Reduce the number of buckets in Sidekiq histograms
What does this MR do and why?
For https://gitlab.com/gitlab-com/gl-infra/reliability/-/issues/15380
Because of the wide range of buckets used in for these metrics and the large number of pods running, the cardinality of these series made it hard to query the Prometheus instance serving these.
As a result, some of the metrics that are used for service monitoring and alerting were failing to record in Thanos. By reducing the number of buckets we're hoping to improve the rule evaluations and prevent missing series for Sidekiq
This brings the number of series for the
sidekiq_jobs_completion_seconds
&
sidekiq_jobs_queue_duration_seconds
down from +8k to about 1.5k
each.
This also reduces the number of buckets used for measuring the total time a job spends per resource: cpu, db, gitaly or elasticsearch.

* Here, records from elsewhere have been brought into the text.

First-principles data

gas-phase ion-pair process e⁻ + TiF(OH)₂ → TiF(OH)⁺ + OH⁻ + e⁻; CCSD(T)//ωB97X-D3(BJ) (remark: not checked against measurements); thermochemical threshold energy at 0 K: 10.84 eV
alpha-quartz SiO₂, Sn-F pair (Sn_{Si}–Fᵢ), charge 0, spin 1/2, about C1 symmetry, nucleus: F with 1 Sn at 2.02 Å and 1 O at 2.06 Å, part of the defect, 2.06 Å from the atom with the most spin; HSE06 hybrid DFT (remark: HSE06, which gave the structure, may spread the hole too far); net spin on the atom (in its Voronoi cell): 0.262 electrons; net s spin on the atom (in its PAW sphere): 0.004 electrons; net p spin on the atom (in its PAW sphere): 0.253 electrons
Ga-Y co-doped wurtzite AlN with 4.17% Ga and 4.17% Y on the cation sites, 0 GPa, Al₄₄Ga₂Y₂N₄₈ quasirandom supercell, single configuration; DFT (PBEsol); longitudinal sound speed along c at open circuit: 10.11 km/s
gallium–scandium co-doped tetragonal ZrO₂ (P42/nmc), on 6.25% and 6.25% of cation sites respectively, with 3.12% of O sites vacant as compensation, 0 GPa, Zr₂₈Ga₂Sc₂O₆₂ quasirandom supercell, single configuration; DFT-LDA (remark: the same calculation in r2SCAN+rVV10 missed its lab check); mean static permittivity (at fixed strain): 30.0; lowest principal static permittivity (at fixed strain): 28.4; middle principal static permittivity (at fixed strain): 29.8; highest principal static permittivity (at fixed strain): 31.7
gas-phase ion-pair formation e⁻ + EtSH → C2H5⁺ + SH⁻ + e⁻, parent molecule: ethanethiol; B2GP-PLYP-D3(BJ)//ωB97X-D3(BJ) (remark: not checked against measurements); thermochemical threshold energy at 0 K: 8.93 eV
the aqueous cleavage of the Sn-O bond of Sn(OH)3-OSn(OH)2CH3 (a cluster model of a tin-oxo resist) by HCl, 3 further explicit waters, etchant at 1 mol/L, its parts already together, a path on which the metal first binds the new group; r²SCAN-D4/SMD//B3LYP-D4 (remark: this method missed its lab check; the change with temperature is unreliable; the metal has fewer neighbors than in many solids, so may react far more easily than its film; the metal may hold too few waters; ωB97M-V's barriers on metals are below measured ones; forms with a further bridge, which can be much lower, were left out); log10 of the Eyring rate per bond in s⁻¹ (80 °C, 1 mol/L of preassociated etchant): 8.2
cubic zinc-blende GaN with 25% of the cations substituted by Sc, 0 GPa, Ga₃₆Sc₁₂N₄₈ quasirandom supercell, single configuration; DFT (PBEsol) (remark: not checked against measurements); energy relative to the wurtzite phase: 19.7 meV per formula unit
the aqueous cleavage of the Si-N bond of Si(NHSiH3)2F-NHSiH3 (a cluster model of silicon nitride) by water (helped by H2SO4), 3 further explicit waters, etchant at 1 mol/L, its parts already together, associative path; ωB97M-V/SMD//B3LYP-D4 (remark: this method missed its lab check; ωB97M-V's Si-N barriers are far below those from measured etch rates); Gibbs energy barrier at 25 °C (largest rise from the reactants or any minimum reached first, even off the path): 69.4 kJ/mol; log10 of the Eyring rate per bond in s⁻¹ (25 °C, 1 mol/L of preassociated etchant): 0.6
F-loss channel forming ZrF(NH₂)⁻ in DEA to gaseous ZrF₂(NH₂); r²SCAN-D4//ωB97X-D3(BJ) (remark: not checked against measurements); thermochemical threshold energy at 0 K: 6.44 eV
(111) face of bare gold, ordered monolayer of the thiol C2H6S (R-SH → RS* + ½ H2, R = ethyl), grafting density 5.49 molecules/nm², 2 per simulation cell; r²SCAN+rVV10 on rev-vdW-DF2 geometries (remark: not checked against measurements; without the herringbone reconstruction); work function of the uncoated surface: 5.28 eV
the reaction SiHOC(CH3)(CHC(CH3)(O))* → SiOC(CH3)(CHC(CH3)(O))* + H* on Ru(0001); rev-vdW-DF2 (remark: not checked against measurements); reaction energy (each species adsorbed separately): -0.18 eV
LaNiSn₂ (space group Cmcm), geometry optimized at the r²SCAN level, axis convention a < c < b; HSE06 + Boltzmann transport with a constant relaxation time (remark: the same calculation in r2SCAN missed its lab check on Hall coefficients for a constant mean free path); ordinary weak-field Hall coefficient at 295 K (negative if electron-like) (field along a): 7.46 ×10⁻¹⁰ m³/C; ordinary weak-field Hall coefficient at 295 K (negative if electron-like) (field along b): 0.139 ×10⁻¹⁰ m³/C; ordinary weak-field Hall coefficient at 295 K (negative if electron-like) (field along c): 2.05 ×10⁻¹⁰ m³/C; ordinary weak-field Hall coefficient at 295 K (negative if electron-like) (averaged over directions): 3.22 ×10⁻¹⁰ m³/C
gaseous Al(SiMe3)Cl2, name: dichloro(trimethylsilyl)aluminium; binary-encounter-Bethe (BEB) theory on Hartree-Fock orbitals with an ωB97M-V threshold (remark: not checked against measurements); total electron-impact ionization cross section at 70 eV: 20.6 Å²; total electron-impact ionization cross section at 100 eV: 19.7 Å²; total electron-impact ionization cross section at 200 eV: 15.1 Å²; total electron-impact ionization cross section at 500 eV: 8.62 Å²; total electron-impact ionization cross section at 1000 eV: 5.16 Å²
the reaction Ru(chd)(CO)2* → Ru(chd)(CO)* + CO* on Al-terminated RuAl(100), chd: 1,3-cyclohexadiene; rev-vdW-DF2 (remark: this method missed its lab check); activation barrier from the adsorbed reactant: 1.56 eV
CH₂OH* → CHOH* + H* on Pt(111); RPBE//rev-vdW-DF2; activation barrier from the adsorbed reactant: 0.65 eV
GaAs, interstitial F atom, defect charge of -1; HSE06 hybrid DFT; distance from F to Ga (the 4 nearest Ga): 2.32 Å; stretching force constant between F and Ga (the 4 nearest Ga): -1.0 eV/Å²; distance from F to As (the 6 nearest As): 2.90 Å; stretching force constant between F and As (the 6 nearest As): 1.8 eV/Å²
fluorinated wurtzite ZnO(101̄0) with 11.9 F/nm², ligand transfer F* + GeCl4 → Cl* + GeFCl3, which hands Cl to a top Zn atom (originally bonded to 4 F and 1 O), A = 1.34 nm² per surface cell; r²SCAN+rVV10 (remark: the surface is metastable, as it has a lower form); Bader charge of the reacting Zn atom at the transition state: 1.41 e; Bader charge of the reacting F atom at the transition state: -0.77 e; Bader charge of the reacting Ge atom at the transition state: 2.04 e; Bader charge of the reacting Cl atom at the transition state: -0.52 e
hydroxylated monoclinic HfO2(-111), with 2.3 terminal OH and 2.3 bridging OH per nm², band of the C-C stretch of CH bonded to two C (mixed with the bend of CH bonded to two C; the highest in wavenumber of 3 such; 2 modes per cell) at the reacting site after the step OH* + aniline → NHPh* + H2O, 1.3 nm² cell; rev-vdW-DF2 (remark: not checked against measurements; the product may have lower forms); infrared intensity (per cell, field normal to the surface): 20 km/mol
step AlF(ad) + H(ad) → HF(ad) + Al(ad) on the Rh (111) facet; harmonic transition-state theory on optB88-vdW//rev-vdW-DF2 (remark: the same calculation in rev-vdW-DF2 missed its lab check on barriers; only an estimate, as no saddle converged); log10 of the forward rate constant in s⁻¹ (200 °C, per site at unit coverages): -11.3; log10 of the forward rate constant in s⁻¹ (300 °C, per site at unit coverages): -6.9; log10 of the forward rate constant in s⁻¹ (400 °C, per site at unit coverages): -3.7; log10 of the backward rate constant in s⁻¹ (300 °C, per site at unit coverages): 12.6
the (311) twin boundary in rutile SnO2; HSE06 hybrid DFT (remark: not checked against measurements); grain boundary energy: 1.028 J/m²
In₂O₃ with an amorphous structure, In atom (with a share of the trapped electrons; neighbours O at 2.16, 2.20, 2.27 and 2.33 Å; nearest metal In at 2.85 Å; 4.42 Å from the defect) at interstitial H (charge -1; as a hydroxyl; nearest metals In at 2.2 Å, In at 2.4 Å, In at 2.5 Å, In at 3.0 Å and In at 3.4 Å); r2SCAN meta-GGA (remark: not checked against measurements; a learned potential made the glass; it may ionize in a larger cell; metals trap two of the electrons, and in HSE06 such forms are almost never as stable as charge +1; without the cell's charged background, about 0.2 eV higher per unit of positive charge; with the core hole its sign may differ); initial-state In 1s binding-energy shift (relative to its element's mean in the defect-free film): 0.26 eV; initial-state In 1s binding-energy shift (relative to the same atom without the defect): -0.04 eV
(Al, Nb)-codoped t-HfO₂ (P42/nmc) with dopants on 6.25% and 6.25% of cation sites, respectively, on a (001) polar-phase template at -2% epitaxial strain, in its own energetically favored orientation, one Hf₂₈Al₂Nb₂O₆₄ quasirandom configuration; DFT (PBEsol) (remark: not checked against measurements; the tetragonal cell is distorted, and is tetragonal only on average); shortest edge of the pseudocubic cell: 4.881 Å; middle edge of the pseudocubic cell: 5.126 Å; longest edge of the pseudocubic cell: 5.255 Å
low-density non-crystalline InGaZnO₄ (mass density 4.75 g/cm³), Ga atom (neighbours O at 1.79, 1.81, 1.84 and 1.84 Å; nearest metal In at 2.97 Å; 2.38 Å from the defect) at interstitial H (charge +1; as a hydroxyl; nearest metals Ga at 2.4 Å, Zn at 2.6 Å, Ga at 3.2 Å, In at 3.2 Å and Ga at 3.4 Å); HSE06 ΔSCF on r²SCAN geometries (remark: not checked against measurements; a learned potential made the glass; includes a lasting rearrangement of the glass; without the cell's charged background, about 0.2 eV higher per unit of positive charge); core-level Ga 2p binding-energy shift (relative to its element's mean in the defect-free film): -0.19 eV
Br adatom overlayer on Hf/N-terminated HfN(100), lateral cell area: 1.03 nm²; rev-vdW-DF2 (remark: lies above a mixture of thinner and denser layers in rev-vdW-DF2; the program warned about an electronic state); work function (6.8 per nm²): 5.38 eV; mean Bader charge per adsorbate (6.8 per nm²): -0.56 e
H/4H-SiC(0001) at a coverage of one H on every surface Si site, etch step (*C)SiH3 + H(g) → *C• + SiH4(g) (H• breaking the last Si-C back bond, from the Si side; once the site has reacted with 2 H2), 0.98 nm² slab model; HSE06-D3(BJ)//r²SCAN+rVV10 (remark: on the hexagonally stacked one of this polytype's two terraces; other bonds change too); calculated gap of the thin slab with its surface states (at the transition state): 1.66 eV
[Mn(H₂O)₆]²⁺ + C₄H₄O₆²⁻ = [Mn(C₄H₄O₆)(H₂O)₃] + 3 H₂O (aqueous), ligand, in any protonation state: L-tartrate; PBE0-D3(BJ)/SMD//B3LYP-D4 with no outer waters (remark: the same calculation in ωB97M-V/SMD missed its lab check; the method's mean absolute error on like measurements is 8.8 log units); log10 of the binding constant at 25 °C: 9.9
In-Ga-Zn oxide (amorphous, 5:1:6 metal atomic ratio), In atom (bonded to 5 O and 1 H; to 6 O without the defect; 1.93 Å from the defect) at an O vacancy holding one H (charge +1; as H on metal; the missing O was bonded to 1 In and 3 Zn; nearest metals Zn at 1.8 Å, In at 2.1 Å, Zn at 2.4 Å, Zn at 2.4 Å and In at 3.6 Å); LAK on r²SCAN geometries (remark: such values missed their lab check, which had only other elements; a learned potential made the glass); quadrupole coupling C_Q of ¹¹⁵In: 79 MHz
Mo((CH3)3CN)2(N(CH3)2)2 adsorbed on Si-terminated tetragonal MoSi2(112) precovered with 15.7 Si per nm², 1.65 nm² cell; rev-vdW-DF2 (remark: this method missed its lab check on clean surfaces; the surface itself rearranges; the layer rearranges into a lower form than its reference; the search may have missed a lower arrangement of the layer; the layer is metastable); adsorption energy (negative if bound): -2.78 eV
reaction [Co(C₂H₄NO₂)(H₂O)₄]⁺(aq) ⇌ [Co(C₂H₄NO₂)(OH)(H₂O)₃](aq) + H⁺(aq), ligand, in any protonation state: glycinate; r²SCAN-D4/SMD//B3LYP-D4 with no outer waters and a literature proton hydration energy (remark: the same calculation in ωB97M-V/SMD missed its lab check; the method's mean absolute error on like measurements is 4.0 log units); pKa at 25 °C: 11.0
Co(PF₂)(PF₃)* fragmentation step giving Co(PF₂)* + PF₃* on a CoAl(110) slab with an Al/Co mixed termination; harmonic transition-state theory on r²SCAN+rVV10//rev-vdW-DF2 (remark: the same calculation in rev-vdW-DF2 missed its lab check on barriers; the saddle has no imaginary mode on a rigid slab; the energy of spin polarization is rev-vdW-DF2's; may be too high, as its change with spin is borrowed; an earlier saddle may be higher; the slab's lower magnetic state isn't used); log10 of the forward rate constant in s⁻¹ (200 °C): 12.3; log10 of the forward rate constant in s⁻¹ (300 °C): 12.3; log10 of the forward rate constant in s⁻¹ (400 °C): 12.3
amorphous In-Ga-Zn oxide (In:Ga:Zn = 2:1:3), O atom (neighbours Ga at 1.80 Å (which has 4 O), In at 2.15 Å (5 O), In at 2.19 Å (5 O); 2.53 Å from the defect) at an O vacancy holding one H (charge +1; as H on metal; the missing O was bonded to 1 In, 2 Ga and 1 Zn; nearest metals Ga at 1.8 Å, Zn at 2.0 Å, Ga at 2.3 Å, In at 2.6 Å and In at 3.3 Å); r2SCAN meta-GGA (remark: such values missed their lab check; a learned potential made the glass); quadrupole coupling C_Q of ¹⁷O: 5.61 MHz; field-gradient asymmetry η: 0.47
a-Al₂O₃ with a surface OH coverage of 7.2 per nm², MoCl5 adsorbed on a full inhibitor layer of bis(dimethylamino)dimethylsilane (bound by SiMe2(NMe2)2 + H* → SiC4H12N* + C2H7N; 1.8 per nm²), slab cell with a surface area of 1.11 nm²; transition-state theory on r²SCAN+rVV10 (remark: not checked against measurements; it binds more strongly between the inhibitors; one patch of a glass that a learned potential made; the slab has a lower form; with estimated vibrations); Arrhenius activation energy of molecular desorption (400 °C): 0.53 eV; log10 of the prefactor of molecular desorption in s⁻¹ (400 °C): 16.5; log10 of the rate constant of molecular desorption in s⁻¹ (250 °C): 11.4; log10 of the rate constant of molecular desorption in s⁻¹ (400 °C): 12.6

How to set up and validate locally
Remove any leftover prometheus metrics
→ rm -r tmp/prometheus_multiproc_dir/sidekiq/*
Start the GDK with the sidekiq_exporter
configured in GitLab.yml
sidekiq_exporter:
enabled: true
address: localhost
port: 3807
log_enabled: true
sidekiq_health_checks:
enabled: true
log_enabled: false
address: localhost
port: 8082
Curl the metrics server and count the metrics exported, on this branch:
→ curl -s localhost:3807/metrics | grep sidekiq_jobs_completion_seconds_bucket | wc -l
42
Doing the same on master:
→ curl -s localhost:3807/metrics | grep sidekiq_jobs_completion_seconds_bucket | wc -l
154
MR acceptance checklist
This checklist encourages us to confirm any changes have been analyzed to reduce risks in quality, performance, reliability, security, and maintainability.
-
I have evaluated the MR acceptance checklist for this MR.